I wonder if this check for (priv->ctrlmode & CAN_CTRLMODE_LISTENONLY)
should be moved to another separate helper function
can_dropped_invalid_tx_skb()? which can then be called by every 'real'
CAN driver.
This function could perform can_dropped_invalid_skb() *and* the check
for CAN_CTRLMODE_LISTENONLY then.
The check for CAN_CTRLMODE_LISTENONLY has not really something to do
with a correct skb and for that reason can_dropped_invalid_skb() is
probably not the best place for it.
Best regards,
Oliver
On 01.11.22 12:04, Dariusz Stojaczyk wrote:
Hi Oliver, I noticed a bug in vxcan.c but I'm not a kernel developer and I'm not sure where to report it - please point me to any mailing list if required.

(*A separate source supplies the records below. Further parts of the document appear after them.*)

Simulation summary

At the DFT (r2SCAN) level, a (0 0 1)-oriented surface of monoclinic K2Dy4Cu4S9 (C2/m, no. 12) shows a surface energy σ of 0.49 J m⁻².
According to DFT (r2SCAN), a (21-30)-oriented surface of hexagonal La3InN2 (P63/mmc, no. 194) (remark: perhaps lowered by a distortion) has a surface energy σ of 0.70 J m⁻².
At the DFT (r2SCAN) level, a (10-14)-oriented surface of rhombohedral Zr2W3Re (R-3m, no. 166) shows a surface energy σ of 3.20 J m⁻².
According to DFT (r2SCAN), a (10-10)-oriented surface of hexagonal La5Si3O13 (P63/m, no. 176) has a surface energy σ of 0.53 J m⁻².
At the DFT (r2SCAN) level, the (11-1) surface of CuGaTeS (Cc) shows a surface energy σ of 0.42 J m⁻².
At the r²SCAN+rVV10 level, the (100) surface of rock-salt CsBr (Fm-3m) shows a surface energy σ of 0.15 J m⁻².
At the DFT (r2SCAN) level, the (41-50) surface of Mg13GeTe7Se7 (R3) shows a surface energy σ of 0.37 J m⁻².
According to r²SCAN+rVV10, a (0 1 1)-oriented surface of triclinic Cs4Bi2O5 (P-1, no. 2) has a surface energy σ of 0.30 J m⁻².
According to r²SCAN+rVV10, a (1 0 1)-oriented surface of monoclinic MnSbS2Br (C2/m, no. 12) has a surface energy σ of 0.35 J m⁻².
At the r²SCAN+rVV10 level, the (0001) surface of PtTiS4 (P-3m1) shows a surface energy σ of 0.18 J m⁻².
According to DFT (r2SCAN), a (10-13)-oriented surface of hexagonal Ba3SbBO3 (P63/mmc, no. 194) (remark: may be polar) has a surface energy σ of 0.71 J m⁻².
At the r²SCAN+rVV10 level, a (0 1 1)-oriented surface of orthorhombic Ba2BiInS5 (Pnma, no. 62) shows a surface energy σ of 0.38 J m⁻².
At the DFT (r2SCAN) level, a (1 1 1)-oriented surface of monoclinic Zr8Ni9Si7 (Cm, no. 8) (no spin) shows a surface energy σ of 2.12 J m⁻².
According to DFT (r2SCAN), a (2 1 1)-oriented surface of cubic RaHfO3 (Pm-3m, no. 221) has a surface energy σ of 1.39 J m⁻².
At the DFT (r2SCAN) level, a (0 0 1)-oriented surface of tetragonal AgCuAl2Se4 (I-42m, no. 121) (remark: may be polar) shows a surface energy σ of 1.07 J m⁻².
According to DFT (r2SCAN), a (21-30)-oriented surface of gamma-molybdenum monocarbide has a surface energy σ of 3.64 J m⁻².
At the DFT (r2SCAN) level, a (1 1 1)-oriented surface of cubic CaCu2In (Fm-3m, no. 225) shows a surface energy σ of 0.76 J m⁻².
At the DFT (r2SCAN) level, the (10-14) surface of ZrNbC2 (P63/mmc) shows a surface energy σ of 2.55 J m⁻².
According to DFT (r2SCAN), a (0 1 0)-oriented surface of orthorhombic YAl3C3 (Pbca, no. 61) has a surface energy σ of 1.66 J m⁻².
According to DFT (r2SCAN), a (1 1 -1)-oriented surface of monoclinic Cu2Ga2TeSe3 (C2, no. 5) has a surface energy σ of 0.39 J m⁻².
At the r²SCAN+rVV10 level, a (1 0 0)-oriented surface of monoclinic Mg2SnGeP4 (Pc, no. 7) shows a surface energy σ of 0.82 J m⁻².
At the r²SCAN+rVV10 level, the (110) surface of LiMoIn26P26 (F-43m) shows a surface energy σ of 0.60 J m⁻².
According to DFT (r2SCAN), a (0 1 -1)-oriented surface of triclinic La8Ta6WSiO32 (P1, no. 1) has a surface energy σ of 0.89 J m⁻².
According to DFT (r2SCAN), a (01-12)-oriented surface of rhombohedral Mg2CuZn3 (R-3m, no. 166) has a surface energy σ of 1.22 J m⁻².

In vxcan_xmit() you can see
struct vxcan_priv *priv = netdev_priv(dev);
followed by:
can_dropped_invalid_skb(dev, oskb)
and can_dropped_invalid_skb() internally also uses netdev_priv, but casts it to a completely different structure:
struct can_priv *priv = netdev_priv(dev);
This gets accessed later on and does an OOB read (probably something from can_ml data)
I guess most of these can_* APIs shouldn't be used with net devices other than those registered with register_candev(). Perhaps can_dropped_invalid_skb() should be copied to vxcan.c (and vcan.c too!) and modified not to use struct can_priv.